In virtually all industrial societies, rising levels of female labor force participation have been accompanied by rising divorce rates and declining birthrates, provoking widespread anxiety among many observers that the family itself is threatened by current trends. Throughout Western Europe, and now in the United States as well, a whole array of economic and social programs is being reassessed with a view to their impact on family stability and size. For policy analysts concerned with the Third World, on the other hand, these linkages present an opportunity rather than a problem: they hold out the prospect that development strategies which enhance the educational and employment opportunities of women will not only increase national income but also contribute significantly to efforts at population control.
In the social sciences and in policy studies, prompted in large measure by recent feminist scholarship, these issues have stimulated fresh research in a number of intellectual disciplines. Demography, social and family history, the new "social economics," and industrial and family sociology have all been enriched by a growing body of research and writings addressed to the interdependence of women's work and family roles.

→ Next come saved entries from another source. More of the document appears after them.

[-3.25, 0.34, 38.07], [-5.5, 1.91, 37.6], [-7.45, 5.72, 36.78], [-3.55, 5.72, 36.71], [-3.56, 1.91, 36.73], [-7.45, 1.91, 36.79], [-1.68, 1.91, 35.94], [-1.65, 5.72, 35.43], [-7.11, 3.48, 35.48], [-3.88, 0.34, 35.31], [-7.11, 0.34, 35.48], [-3.88, 3.47, 35.31], [-5.39, 5.72, 34.96], [-1.55, 0.02, 33.95], [-1.55, 3.79, 33.95], [-5.58, 3.76, 34.23], [-5.58, 0.06, 34.23], [-5.46, 1.91, 33.34], [-1.24, 1.91, 32.76], [-6.84, 7.2, 32.78], [-6.84, 4.24, 32.78], [-1.63, 5.72, 32.59], [-7.09, 1.91, 31.28], [-7.6, 5.72, 31.43], [-0.04, 4.05, 30.35], [-0.04, 7.39, 30.35]], "largest_force_eV_per_A": 0.064}, "notes_on_the_results": {"warnings": ["Alone, the slab of La₂Sn₂O₇ has states deep in its gap, as a face that isn't fully reconstructed does. Its bare levels, the dipole and the work may therefore be far from a real surface's, and so may the line-up where the crystals hardly bond."]}, "run_times": ["structure search with the learned potential PET-MAD and D3 (149 atoms): 369 s on 16 vCPUs (AMD EPYC).", "r²SCAN+rVV10 potentials and edges of a bulk crystal in our DFT code, 2 runs (4 to 22 atoms): 7 to 10 s each on 16 vCPUs (AMD EPYC).", "HSE06 band edges of a bulk crystal in our DFT code (4 atoms): 18 s on 16 vCPUs (AMD EPYC).", "HSE06 band edges of a bulk crystal in our DFT code (22 atoms): 20 s on 60 vCPUs (AMD EPYC).", "r²SCAN+rVV10 relaxation of a slab in our DFT code, 5 runs (72 to 149 atoms): 33 to 1,285 s each on 16 vCPUs (AMD EPYC, Intel Xeon).", "r²SCAN+rVV10 single point of a slab in our DFT code, 2 runs (149 atoms): 326 to 370 s each on 60 vCPUs (AMD EPYC, Intel Xeon).", "r²SCAN+rVV10 single point of a slab in our DFT code, 3 runs (72 to 77 atoms): 55 to 175 s each on 16 vCPUs (AMD EPYC)."]}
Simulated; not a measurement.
{"formula": "TiPd4Sn", "space_group": "C2/m", "property": "orbital make-up of the electronic states", "method": {"name": "r²SCAN, with Löwdin's projections of the states", "program": "our DFT code", "known_error": "In our tests on 61 crystals, our DFT code and VASP agreed within 0.05 eV on a centre and 1 point on a share nine times in ten, but another choice of orbitals often changes a share by 10 to 60% of itself, and typically moves a centre by 0.1 eV, or by 0.3 for an early metal's d and 0.7 for a metal's p."}, "notes": ["Our DFT code projects the states on free atoms' orbitals, made orthogonal by Löwdin's method, and our own script averages over energy, so counts and shares are approximate.", "A shell's centre is the mean energy of the middle 80% of its filled states, over all its element's atoms, and its marks are the means around their 10% and 90% points. Its count includes its share of the bonds, so a formally empty shell has one too.", "Energies are from the Fermi level, and states are counted down to −12 eV, or −17 for Ti 3d, Sn 5s and Sn 5p. A shell may have gaps between its marks, so its centre is a mean and needn't be a level. Weight in a distant band can pull a mark far out, and the centre too.", "Densities of states are of both spins, and are converged to about 5%, except beside narrow peaks and in dips. Those at the Fermi level are averaged over about 0.1 eV, so beside a steep edge they take in its tail.", "The rest of the states lies in shells that aren't named, such as most elements' outer s, or in no orbital, as between the atoms. Most metals' empty p shells aren't projected on, so their neighbours' counts and shares take in part of that weight.", "These states are calculated without spin–orbit coupling, which would split Sn 5p."], "values": {"filled_shells": {"Ti 3d": {"electrons_per_atom": 2.7, "centre_eV": -2.35, "lower_mark_eV": -4.9, "upper_mark_eV": -0.3}, "Pd 4d": {"electrons_per_atom": 9.3, "centre_eV": -3.21, "lower_mark_eV": -4.9, "upper_mark_eV": -1.4}, "Sn 5s": {"electrons_per_atom": 1.4, "centre_eV": -8.13, "lower_mark_eV": -9.7, "upper_mark_eV": -1.9}, "Sn 5p": {"electrons_per_atom": 2.8, "centre_eV": -3.85, "lower_mark_eV": -5.9, "upper_mark_eV": -0.7}}, "states_at_the_fermi_level_per_eV_per_atom": 0.53, "mean_states_per_eV_per_atom_in_ranges_from_the_fermi_level": {"−1.5 to 0 eV": 0.72, "−0.3 to 0 eV": 0.58, "0 to 0.3 eV": 0.52, "0 to 1.5 eV": 0.69}, "shares_at_the_fermi_level_percent": {"Ti 3d": 33, "Pd 4d": 33, "Sn 5p": 13, "Sn 5s": 3, "the rest": 18}, "states_at_the_fermi_level_per_eV_per_atom_of_its_element": {"Ti 3d": 1.06, "Pd 4d": 0.26, "Sn 5s": 0.087, "Sn 5p": 0.43}}, "structure": {"cell": {"a": 9.063, "b": 3.742, "c": 5.906, "beta": 108.69}, "sites": [["Ti", "2a", 0, 0, 0], ["Pd", "4i", 0.3362, 0, 0.155], ["Pd", "4i", 0.3396, 0, 0.6788], ["Sn", "2c", 0, 0, 0.5]], "relaxed_in": "r²SCAN", "starting_structure": "a calculated one from the Alexandria database"}, "ground_state": {"method": "r²SCAN", "program": "our DFT code", "energy_above_hull_meV_per_atom": 39, "magnetic_order": "none"}, "notes_on_the_results": {"notes": ["Within 1.5 eV of the Fermi level the density of states, per eV and atom and averaged over about 0.1 eV, is highest (1.85) at the lower end of that range. Within 1.5 eV of the Fermi level it is lowest (0.48) at −0.85 eV."]}, "run_times": {"this_property": ["Our DFT code, r²SCAN single point with density of states (6 atoms, 700 k-points, 4,332-point k-mesh for the density of states): 36 s on 16 vCPUs (AMD EPYC)."]}}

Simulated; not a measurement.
{"formula": "AcIn(PO4)2", "space_group": "P-3", "property": "Bader charges", "method": {"name": "r²SCAN, with Bader's analysis of the density", "program": "our DFT code", "known_error": "In our tests on over 100 crystals, our DFT code's and VASP's mean charges of an element differed by 0.01 e in the median, and by about 0.3 e at most, in perchlorates, where our DFT code's match a calculation with all the electrons."}, "notes": ["A Bader charge is not an oxidation state: in a salt it's usually smaller, and in an alloy it also counts how the atoms share the space.", "Our own script averages the atoms' charges, and gives any maximum of the density on a bond between two like atoms of a non-metal or metalloid to those atoms.", "The values leave out spin–orbit coupling.", "The remaining notes are on the crystal's structure and ground state.", "The gap in r²SCAN is typically 20 to 30% too narrow, by our tests."], "values": {"mean_charges_e": {"In": 2.14, "Ac": 2.43, "P": 3.88, "O": -1.54}, "mean_basin_volumes_Å3": {"In": 11.5, "Ac": 21.2, "P": 2.8, "O": 15.3}}, "structure": {"cell": {"a": 5.003, "c": 7.397}, "sites": [["In", "1a", 0, 0, 0], ["Ac", "1b", 0, 0, 0.5], ["P", "2d", "1/3", "2/3", 0.2558], ["O", "2d", "1/3", "2/3", 0.4636], ["O", "6g", 0.0784, 0.3466, 0.1938]], "relaxed_in": "r²SCAN", "starting_structure": "a calculated one from the Alexandria database"}, "ground_state": {"method": "r²SCAN", "program": "our DFT code", "energy_above_hull_meV_per_atom": 30, "magnetic_order": "none"}, "run_times": {"this_property": ["Our DFT code, r²SCAN single point with Bader charges (12 atoms, 288 k-points): 39 s on 4 vCPUs (Intel Xeon)."]}}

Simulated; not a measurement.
{"formula": "As2Se3", "space_group": "P2_1/c", "property": "a dopant's or impurity's charge states, levels and formation energy", "of": {"defect": "Na on As's site", "site": ["As", "4e", 0.3747, 0.1973, 0.7645]}, "series": ["Guests on As's site in As2Se3 (P2_1/c)", "Na on As's site in different crystals"], "results": {"r²SCAN+rVV10": {"method": {"name": "r²SCAN+rVV10 supercell at one k-point, searched from several starting structures in PBEsol, corrected for its size, and set against HSE06's band edges, with the energies of the states that are stable or nearly so from a larger supercell of 120 atoms at four k-points", "program": "VASP 6.6.1 for the supercells and the alignment of the band edges, and our DFT code for the host's permittivities, gap in HSE06 and competing phases, with our own scripts for the search, the relaxations and the size correction", "known_error": "As it's run here, against 16 measured levels of s and p elements on a site (12 in Si or Ge), this method was 0.09 eV off on average, or 7% of the gap (34% at worst), where guessing mid-gap is 31% off. That passed our mark. It gave no value for 2 more. The tests of the method as it's run here weren't blind: the calculation, and our rules for which values count, were refined after results on those cases had been seen, though nothing was fitted to them. Formation energies were checked only for 8 interstitial 3d metals in Si, and were 0.43 eV (16%) from measured ones on average, and mostly too low.", "formation_energies": "They are VASP's, all raised by 0.03 eV, which is our DFT code's difference from it on single points at a charge of 0, each with its own elements. That is because VASP's PAW files here are lighter."}, "values": {"host_band_gap_in_HSE06_eV": 2.0, "stable_charges": [2, 1, 0, -2], "transition_levels": [{"charges": "+2/+1", "above_valence_band_eV": 0.45, "below_conduction_band_eV": 1.55}, {"charges": "+1/0", "above_valence_band_eV": 0.45, "below_conduction_band_eV": 1.55}, {"charges": "0/-2", "above_valence_band_eV": 1.2, "below_conduction_band_eV": 0.8}], "formation_energy_with_fermi_level_at_valence_band_top_eV": {"+2": 0.14, "+1": 0.59, "0": 1.04, "-1": 2.43, "-2": 3.44}, "formation_energy_with_fermi_level_in_mid_gap_eV": 1.04, "growth_for_these_energies": {"favours_the_defect": "most", "chemical_potentials_from_elements_at_0_K_eV": {"Na": -2.22, "As": -0.34}, "in_equilibrium_with": ["elemental Se", "solid NaAsSe₂ from the Materials Project"]}, "unpaired_electrons": {"+2": 0, "+1": 1, "0": 0, "-2": 0}, "capture_of_a_carrier": {"check_of_the_relaxation_energy": {"method": "r²SCAN+rVV10 in VASP, on its own structures, corrected for each cell's size", "in_the_first_supercell_at_one_k_point_eV": 0.18, "in_120_atoms_with_four_k_points_eV": 0.17}, "charge_before": -2, "captures": "hole", "zero_phonon_line_eV": 1.01, "relaxation_energy_eV": 0.18, "mean_phonon_energy_meV": 17, "huang_rhys_factor": 10.6, "classical_barrier_to_nonradiative_capture_eV": 0.93, "emission_peak_if_radiative_eV": 0.83, "emission_width_at_300_K_eV": 0.23}}, "bader_charges": {"method": "Bader's partition of r²SCAN+rVV10's density in our DFT code, on VASP's structures and spins, in units of e. They are usually much smaller than formal charges.", "by_the_cell's_charge": {"+2": {"guest": 0.86, "atom_that_it_replaces": 0.55, "nearest_neighbours": [{"element": "As", "count": 1, "mean_charge": 0.49, "in_the_perfect_crystal": 0.53}, {"element": "Se", "count": 7, "mean_charge": -0.37, "in_the_perfect_crystal": -0.36}]}, "+1": {"guest": 0.86, "atom_that_it_replaces": 0.55, "nearest_neighbours": [{"element": "As", "count": 1, "mean_charge": 0.46, "in_the_perfect_crystal": 0.53}, {"element": "Se", "count": 7, "mean_charge": -0.37, "in_the_perfect_crystal": -0.36}]}, "0": {"guest": 0.86, "atom_that_it_replaces": 0.55, "nearest_neighbours": [{"element": "As", "count": 1, "mean_charge": 0.46, "in_the_perfect_crystal": 0.53}, {"element": "Se", "count": 8, "mean_charge": -0.4, "in_the_perfect_crystal": -0.36}]}, "−2": {"guest": 0.85, "atom_that_it_replaces": 0.55, "nearest_neighbours": [{"element": "As", "count": 1, "mean_charge": 0.44, "in_the_perfect_crystal": 0.53}, {"element": "Se", "count": 5, "mean_charge": -0.54, "in_the_perfect_crystal": -0.35}]}}}, "second_code": {"method": "Our DFT code repeated the stable states in r²SCAN+rVV10 as single points on VASP's structures and spins, with its own PAW files and its own energies of the elements. It then searched each for a lower electronic state, with the spin free and the atoms held. The structures, the band edges, any change in a larger supercell and any hydrogen-like estimate are taken from the first calculation, so those aren't checked.", "levels_above_valence_band": {"(+2/+1)": {"VASP_eV": 0.45, "dft_eV": 0.45, "difference_as_percent_of_the_gap": 0.3}, "(+1/0)": {"VASP_eV": 0.45, "dft_eV": 0.46, "difference_as_percent_of_the_gap": 0.5}, "(0/−2)": {"VASP_eV": 1.2, "dft_eV": 1.21, "difference_as_percent_of_the_gap": 0.7}}, "formation_energy_from_the_elements_in_mid_gap": {"VASP_eV": -0.87, "dft_eV": -0.84, "difference_as_percent": 3.8}, "search_by_charge": {"+2": "It found no state more than 0.05 eV lower.", "+1": "It found no state more than 0.05 eV lower.", "0": "It found no state more than 0.05 eV lower.", "−2": "It found no state more than 0.05 eV lower."}}, "g0w0": {"method": "Our DFT code ran G₀W₀ from r²SCAN, without spin–orbit coupling, on the host's own cell, with a k-mesh of 4×2×2, and on the defect's closed shells, with the supercell's 60 sites and one k-point. A closed shell's quasiparticle gives the level with the atoms held, and our own code corrects that for the cell's size, taking its charge as a point. VASP's energy of the relaxation that follows is added where an electron leaves, and subtracted where one arrives. A level that takes several electrons at once is the mean of its steps. These levels weren't converged in the cell's size or checked against measurements, and a d or f level can depend strongly on the functional from which G₀W₀ starts.", "host's_gap_eV": 2.13, "levels": {"(+2/+1)": {"r²SCAN+rVV10's_level_as_percent_of_HSE06's_gap": 22, "no_value_in_G₀W₀": "Some of the charge went to a band."}, "(+1/0)": {"r²SCAN+rVV10's_level_as_percent_of_HSE06's_gap": 23, "G₀W₀'s_level_above_its_valence_band_eV": 0.5, "as_percent_of_its_gap": 23, "steps": [{"from_charge": 0, "to_charge": 1, "G₀W₀'s_level_with_the_atoms_held_eV": 0.22, "r²SCAN+rVV10's_relaxation_energy_eV": 0.25, "change_in_a_larger_supercell_eV": 0.02}]}}}}, "HSE06": {"method": {"name": "HSE06 supercell at one k-point, with the atoms relaxed from where r²SCAN+rVV10 left them after a search in PBEsol, and corrected for its size, with r²SCAN+rVV10's changes of energy in a larger supercell of 120 atoms at four k-points", "program": "Our DFT code, after the semilocal runs in VASP 6.6.1, with our own scripts for the search, the relaxations and the size correction", "known_error": "As it's run here, against 18 measured levels of s and p elements on a site (13 in Si or Ge), this method was 0.08 eV off on average, or 9% of the gap (36% at worst), and mostly too high, where guessing mid-gap is 32% off. That passed our mark. The tests of the method as it's run here weren't blind: the calculation, and our rules for which values count, were refined after results on those cases had been seen, though nothing was fitted to them."}, "values": {"host_band_gap_eV": 2.06, "stable_charges": [2, 0, -2], "further_charges_may_be_stable": true, "transition_levels": [{"charges": "+2/0", "above_valence_band_eV": 0.53, "below_conduction_band_eV": 1.53}, {"charges": "0/-2", "above_valence_band_eV": 1.37, "below_conduction_band_eV": 0.69}]}}, "DD-RSH-CAM": {"method": {"name": "DD-RSH-CAM supercell at one k-point, with the atoms relaxed from where r²SCAN+rVV10 left them after a search in PBEsol, and corrected for its size, with r²SCAN+rVV10's changes of energy in a larger supercell of 120 atoms at four k-points", "program": "Our DFT code, after the semilocal runs in VASP 6.6.1, with our own scripts for the search, the relaxations and the size correction", "known_error": "As it's run here, against 16 measured levels of s and p elements on a site (13 in Si or Ge), this method was 0.10 eV off on average, or 10% of the gap (42% at worst), and mostly too high, where guessing mid-gap is 31% off. That passed our mark. It gave no value for 2 more. The tests of the method as it's run here weren't blind: the calculation, and our rules for which values count, were refined after results on those cases had been seen, though nothing was fitted to them."}, "values": {"host_band_gap_eV": 2.19, "stable_charges": [2, 0, -2], "further_charges_may_be_stable": true, "transition_levels": [{"charges": "+2/0", "above_valence_band_eV": 0.6, "below_conduction_band_eV": 1.59}, {"charges": "0/-2", "above_valence_band_eV": 1.43, "below_conduction_band_eV": 0.76}]}}}, "agreement": "The functionals r²SCAN+rVV10, HSE06 and DD-RSH-CAM agree that this defect can turn positive (a donor level) or negative (an acceptor level), but not on its charges: in r²SCAN+rVV10 it is stable at a charge of +2, +1, 0 and −2; in HSE06 and DD-RSH-CAM at +2, 0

Impinging as it does on all these concerns, the Soviet experience deserves the close attention of social scientists and policy analysts alike. An extensive reliance on female labor has been a central feature of the Soviet pattern of industrialization over several decades, with important consequences for virtually every aspect of economic and social life. The highest female labor force participation rates of any industrial society are to be found in the USSR over 51% of all workers and employees are women at the same time that sharply declining birthrates have already made the single-child family the norm in the urban regions of the European USSR. Moreover, important regional and ethnic variations, linked to sociocultural as well as economic differences, make the Soviet Union a fascinating universe for comparative analysis. The economic and demographic patterns characteristic of the European regions of the country contrast sharply, for example, with those which prevail in the largely agricultural Moslem republics of Soviet Central Asia.

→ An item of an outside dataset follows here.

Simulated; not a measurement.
{"formula": "Ca2NiN2", "space_group": "I4/mmm", "property": "quasiparticle band gap", "method": {"name": "G₀W₀ from r²SCAN, without phonons or spin–orbit coupling, but for the values that name the coupling", "program": "VASP 6.6.1", "known_error": "In our tests on 16 magnetic insulators of 3d metals, G₀W₀ from r²SCAN missed the measured gap, mostly an optical one, by 0.35 eV on average and by 1.1 at worst, and was usually too narrow."}, "notes": ["Whether the gap is direct is judged in the zone of the magnetic cell, which is twice as large as the crystal's primitive cell and folds its bands.", "VASP gives the quasiparticle levels, in the ground state's magnetic order, and our own scripts extrapolate them in k-points and basis and interpolate them between k-points.", "The remaining notes are on the crystal's structure and ground state.", "r²SCAN can choose the wrong magnetic order, or give one to a crystal that really has none."], "values": {"band_gap_eV": 1.84, "gap_type": "indirect", "least_direct_gap_eV": 2.15, "numerical_error_eV": 0.15, "band_gap_with_spin_orbit_eV": 1.83, "band_gap_in_r²SCAN_eV": 0.94, "quasiparticle_weight_at_valence_top": 0.68, "quasiparticle_weight_at_conduction_bottom": 0.67}, "structure": {"cell": {"a": 3.558, "c": 12.069}, "sites": [["Ca", "4e", 0, 0, 0.3476], ["Ni", "2a", 0, 0, 0], ["N", "4e", 0, 0, 0.1444]], "relaxed_in": "r²SCAN", "starting_structure": "a measured one from the Crystallography Open Database"}, "ground_state": {"method": "r²SCAN", "program": "our DFT code", "energy_above_hull_meV_per_atom": 0, "band_gap_eV": 0.93, "magnetic_order": "antiferromagnetic"}, "notes_on_the_results": {"notes": ["In r²SCAN the conduction-band bottom lies elsewhere.", "By their charge within the atoms' spheres, the states at the top are 44% N p and 28% Ni d, and those at the bottom 45% Ni d and 17% N p. In these runs r²SCAN's own gap is 0.94 eV. The electrons' permittivity ε∞, in the RPA on r²SCAN's orbitals, is 6.3 on the finest mesh, and 7.8 on the one before. The quasiparticles' weights Z are 0.68 at the top and 0.67 at the bottom.", "Convergence: meshes of 8 and 15 k-points, with the screening and the empty bands cut off at 100 eV, put the two edge states 2.00 eV apart. Extrapolating the mesh changes that by +0.02 eV, and extrapolating the basis by −0.18 eV. These steps are numerical, and only their sum is G₀W₀'s gap. The basis's effect was found on a coarse mesh, with cutoffs of up to 360 eV, and carried to these states by a fit on their orbitals. The gap's numerical error is about ±0.15 eV, mostly from the basis.", "With spin–orbit coupling and the spins along c, the gap is 1.83 eV. The shifts are those of like states in self-consistent r²SCAN+U, at the edges' k-points and others near them in energy. That run has a U of 4 eV, starts from the collinear filling of the d orbitals, and tries no other."]}, "run_times": {"this_property": ["Our DFT code, r²SCAN single point with band energies (10 atoms, 256 k-points, bands at 5 k-points, spin-polarised): 22 s on 4 vCPUs (Intel Xeon)."]}}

While these economic and demographic trends deserve closer study in their own right, Soviet reactions to them are also of considerable interest. Widely differing assessments of the causes of current developments, and of their implications for larger economic, social, and military priorities, regularly appear in Soviet publications. Closer analysis of these discussions reveals much about the scope and limits of public debate in contemporary Soviet society and about the role of social scientists in the formation of public policy.